The Liberal Democrats' campaign didn’t get off to the best start. In the early days after May called a vote, Farron got bogged down in a series of awkward encounters with journalists about his evangelical Christian faith, and specifically whether he considers gay sex to be a sin (he eventually confirmed that he does not). Religion and politics can sometimes mix in agnostic Britain (May, with her huge poll lead, is a proud Christian). But when you’re gunning for lots of young, liberal votes, it’s a bad hole to dig, and it took up valuable time that Farron could have spent hammering home his message.

His religion, Farron says, does also have upsides while campaigning: “It makes you realize that this is very, very important, but it’s not all-important,” he says. The concern for him and his party is that voters will feel the same about Brexit: while 48 percent of the country voted to remain in the EU last year, 69 percent of Britons now believe that the government has a duty to get on with leaving the EU, according to YouGov.

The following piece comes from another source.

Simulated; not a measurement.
{"formula": "TlSbP2S6", "space_group": "P2_1", "property": "Mössbauer parameters", "of": {"nucleus": "121Sb"}, "method": {"name": "r²SCAN+rVV10", "program": "dft", "known_error": "In our tests its isomer shifts missed 16 measured ones by 0.5 mm/s on average, and its quadrupole couplings missed 83 measured ones of various elements, three of them Sb's, by 10% in the median."}, "notes": ["The parameters are for atoms at rest. Velocities are for the γ ray of 37.13 keV. The coupling is eQVzz, for the ground level's tabulated quadrupole moment Q of −543 mb (Stone, IAEA, INDC(NDS)-0833, 2021).", "The isomer shift is against InSb, from the density at the nucleus by a straight line that is fitted to the measured shifts of 16 sites. In our tests that line put InSb itself at +0.47 mm/s, and not at zero. How well it ranks similar crystals hasn't been tested.", "Spin–orbit coupling is left out, which can move the gradients at and beside Tl and Sb. In our tests it moved some heavy elements' by next to nothing, and Bi's in Bi₂Se₃ by over half.", "The remaining notes are on the crystal's structure and ground state.", "The gap in r²SCAN+rVV10 is typically 20 to 30% too narrow, by our tests."], "structure": {"cell": {"a": 6.592, "b": 7.667, "c": 9.597, "beta": 91.13}, "sites": [["Tl", "2a", 0.1898, 0, 0.006], ["Sb", "2a", 0.3159, 0.7119, 0.4834], ["P", "2a", 0.1939, 0.2917, 0.3259], ["P", "2a", 0.3002, 0.5106, 0.1916], ["S", "2a", 0.0707, 0.7062, 0.7529], ["S", "2a", 0.0897, 0.6964, 0.2291], ["S", "2a", 0.1683, 0.4069, 0.5206], ["S", "2a", 0.3309, 0.4247, 0.0003], ["S", "2a", 0.4123, 0.1014, 0.3245], ["S", "2a", 0.441, 0.0863, 0.6991]], "relaxed_in": "r²SCAN+rVV10", "starting_structure": "a calculated one from the Materials Project"}, "values": {"sites": {"Sb": {"isomer_shift_mm_per_s": -6.72, "quadrupole_coupling_mm_per_s": 6.25, "Vzz_1e21_V_per_m2": -14.3, "asymmetry": 0.16, "Vzz_axis": "at 45° to its shortest bond (to S)"}}}, "ground_state": {"method": "r²SCAN+rVV10", "program": "dft", "energy_above_hull_meV_per_atom": 0, "magnetic_order": "none"}, "notes_on_the_results": {"notes": ["By Löwdin's projections, Sb's valence shell holds 1.89 s and 2.28 p electrons, of which the p orbital along the axis of Vzz holds 0.85 electrons, and the two across it 0.72 each on average. These counts move charge from anions to cations, so they compare only between sites with like neighbours, and to about 0.03 electron. In our tests an imbalance of under 0.2 electron followed the gradient poorly. In a few test crystals an s electron was worth about −19 mm/s of shift, and a p electron +1."]}, "run_times": {"this_property": ["r²SCAN+rVV10 single point with electric field gradients (20 atoms, 80 k-points): 18 s on 16 vCPUs (AMD EPYC).", "r²SCAN+rVV10 single point (20 atoms, 80 k-points): 23 s on 16 vCPUs (AMD EPYC).", "Together these used 11 vCPU-minutes."]}}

In other words, they’ve moved on, and that remaining 31 percent may not be evenly distributed around Liberal Democrat target seats.

As Farron himself admits, the timing of this election is inconvenient for the Liberal Democrats: Any instability that will come from Brexit negotiations won’t arise until after May is (most likely) safely back in Downing Street. But at the same time, there won’t be another general election until 2022, making this Britons’ last chance to kick back against Brexit. As the tension builds ahead of polling day, Farron hopes enough of them seize it to trouble Theresa May and her Tories.